The Greens say Labor’s outsourcing of the Early Education Service Delivery Prices Project to Deloitte falls short of actual progress towards real reform to make early education universal and high-quality.

The Greens have been calling for a shift away from the troubled childcare subsidy funding model for months, and took a bold plan to the last election to establish an independent national commission to do just that. The commission would enforce national quality standards and lead the transition to universal, free, high-quality early learning by providing expert research, evaluation and policy advice.

Lines attributable to the Australian Greens spokesperson for early education and care, Senator Steph Hodgins-May:

“Our early learning sector is in crisis. The shocking headlines of abuse and neglect we’re seeing as recently as today are just the latest reminder of why the reforms educators and families have been calling for for years are so urgent.

“In typical fashion, Labor is funnelling public money to the private sector to fix problems of its own making. We know the marketised approach to childcare does not work. If the government genuinely wants to move towards universal early education, they should stop outsourcing and start working with us to make it happen.

“The Greens have already put forward a sector-backed plan for an independent early learning commission to act as a watchdog and to drive the transition to universal, high-quality early learning, just like primary and secondary school.

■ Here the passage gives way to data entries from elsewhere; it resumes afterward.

Relaxed crystal structures

Li2ThN2 (P-3m1), relaxed in HSE06:
{"group": "P-3m1", "cell": {"a": 3.673, "c": 5.496}, "sites": [["Th", "1a", 0, 0, 0], ["Li", "2d", "1/3", "2/3", 0.4057], ["N", "2d", "1/3", "2/3", 0.7717]]}

Ca2BeN2 (I4/mmm), relaxed in HSE06:
{"group": "I4/mmm", "cell": {"a": 3.543, "c": 11.511}, "sites": [["Be", "2a", 0, 0, 0], ["Ca", "4e", 0, 0, 0.344], ["N", "4e", 0, 0, 0.133]]}

Relaxed structures: WReSe4

Hydrostatic pressure was applied to WReSe4. The atoms and the lattice relaxed at each pressure.

WReSe4 (P-6m2), at 3 GPa, spin-polarized, relaxed in PBE+D3(BJ) (VASP):
{"group": "P-6m2", "cell": {"a": 3.225, "c": 12.41}, "sites": [["Re", "1c", "1/3", "2/3", 0], ["Se", "2h", "1/3", "2/3", 0.3627], ["Se", "2i", "2/3", "1/3", 0.1368], ["W", "1f", "2/3", "1/3", 0.5]]}
S 16.037 11.124 8.519
S -13.438 9.59 8.691
S -10.687 11.109 8.659
S 1.356 19.19 8.715
F -13.237 9.792 10.296

A slab (FPd24S48, net moment 1 μB), relaxed in r2SCAN+rVV10:
73
Lattice="16.2222 11.0517 0 -16.2222 11.0517 0 0 0 17" pbc="T T F"
S -6.542 6.756 7.137
S -8.141 9.522 7.139
S -2.724 9.519 7.146
S -1.131 12.285 7.15
S 8.087 15.043 7.147
S -1.107 1.222 7.228
S -2.711 3.986 7.179
S 2.669 3.974 7.25
S 4.27 6.745 7.202
S -1.126 6.751 7.174
S 9.677 6.755 7.182
S -13.557 9.509 7.192
S 2.682 9.514 7.165
S 8.085 9.514 7.174
S 13.501 9.517 7.195
S -11.938 12.275 7.243
S -6.542 12.287 7.151
S 4.275 12.281 7.156
S 9.682 12.28 7.157
S -8.141 15.047 7.187
S 2.68 15.047 7.156
S -2.725 15.051 7.161
S -1.127 17.816 7.185
S 4.27 17.811 7.158
Pd -8.69 6.146 7.789
Pd -3.28 6.144 7.801
Pd 7.531 6.145 7.841
Pd -11.399 8.908 7.82
Pd -5.989 8.91 7.782
Pd -0.578 8.909 7.808
Pd 4.828 8.906 7.825
Pd 10.235 8.908 7.824
Pd -8.69 11.67 7.807
Pd -3.281 11.671 7.793
Pd 2.126 11.671 7.802
Pd 7.533 11.671 7.808
Pd 12.943 11.67 7.827
Pd -5.985 14.434 7.812
Pd -0.577 14.436 7.806
Pd 4.83 14.435 7.801
Pd 10.236 14.435 7.797
Pd -3.28 17.199 7.822
Pd 2.126 17.199 7.817
Pd -0.573 3.384 7.875
Pd 4.829 3.376 7.882
Pd 2.121 6.144 7.857
Pd -14.089 11.657 7.949
Pd -0.577 19.964 7.863
S -5.433 5.538 8.437
S -9.243 8.299 8.439
S -3.841 8.298 8.435
S -5.431 11.059 8.437
S -0.024 11.064 8.448
S -3.835 13.821 8.448
S 6.979 13.826 8.448
S 5.386 16.587 8.445
S -3.842 2.773 8.462
S -0.034 5.549 8.502
S 5.385 5.535 8.504
S 1.568 8.306 8.47
S 6.977 8.302 8.48
S -10.819 11.047 8.5
S 5.383 11.063 8.457
S 10.79 11.064 8.458
S -9.233 13.817 8.489
S 1.573 13.823 8.45
S -5.428 16.583 8.469
S -0.02 16.584 8.469
S -3.842 19.347 8.478
S 1.581 19.349 8.494
S 1.567 2.801 8.586
S 16.162 11.057 8.566
F -13.496 11.177 9.863

A slab (FPd24S48, net moment 1 μB), relaxed in r2SCAN+rVV10:
73
Lattice="16.2222 11.0517 0 -16.2222 11.0517 0 0 0 17" pbc="T T F"
S -6.538 6.757 6.946
S 4.273 6.753 6.904
S 9.681 6.752 6.912
S -2.729 9.508 6.925
S 2.681 9.519 6.885
S 8.091 9.521 6.899
S -6.548 12.277 6.938
S -1.138 12.276 6.893
S 4.277 12.288 6.885
S 9.69 12.286 6.92
S -8.14 15.041 6.939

“While the Prime Minister inches towards progress at glacial speed, families, educators and the sector are pleading for legacy reform and strong national leadership to give our kids the start to life that they deserve.”

Lines attributable to Australian Greens spokesperson for the public sector, Senator Barbara Pocock:

“On such a fundamental piece of policy such as this, why wouldn’t we keep the design and architecture in the public sector? This move contradicts the Strategic Commissioning Framework by outsourcing policy formulation to an external workforce like Deloitte. This is a key example of core work that must be done by the public service. We should have the capability. ”

“This contract with Deloitte is worth at least $7.5 million. Labor has previously said it wants to reduce its outsourcing of public service work to the Big Four consulting firms yet, once again, this government is choosing to outsource rather than invest in the public sector.”